There can be few professions or businesses which are as female friendly as optics, a fact demonstrated by domination of optometry intakes at university with women in recent years.

As the latest gender pay gap figures are published showing lower female pay should we feel sorry for the employers or is optics failing women?

The big employers all give similar reasons for their gender pay gap: for a whole range of reasons men do different jobs, and work in different ways than women, they say. It’s also a fact that the vast majority of non-professional, and lower paid, practice staff are women. The gender pay gap reflects that, not inequality in pay.

Unequal pay has been illegal since the 1970s so it would come as a massive shock to see different pay for the same roles.
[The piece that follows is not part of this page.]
Relaxed crystal structures

Ag4IBr3 (Pm-3m), relaxed in r2SCAN+rVV10:
{"group": "Pm-3m", "cell": {"a": 5.826}, "sites": [["I", "1a", 0, 0, 0], ["Br", "3c", 0, 0.5, 0.5], ["Ag", "3d", 0.5, 0, 0], ["Ag", "1b", 0.5, 0.5, 0.5]]}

While optics enjoys a good number of prominent women in senior roles why are not more women moving into those general senior roles?

The AOP’s recent Institute for Employment Studies report charted the bias towards women entering the profession. The same report showed half of pre-regs chose optics for its flexibility of working and that 27% of GOC registrants work as locums. The fact remains that optometry students are much more likely to live at home while studying and completing their pre-reg year and a third would rather not relocate to find employment. Despite all of this 71% of pre-regs chose optometry because of its earning potential.

I suggest the gender pay gap is an outdated measure designed for an era of nine to five working where a simple salary measure indicates reward. Optics can pat itself on the back for being ahead of the curve on flexibility. Optometry is a profession of choice for women because it suits them but more have to find their way into those senior roles.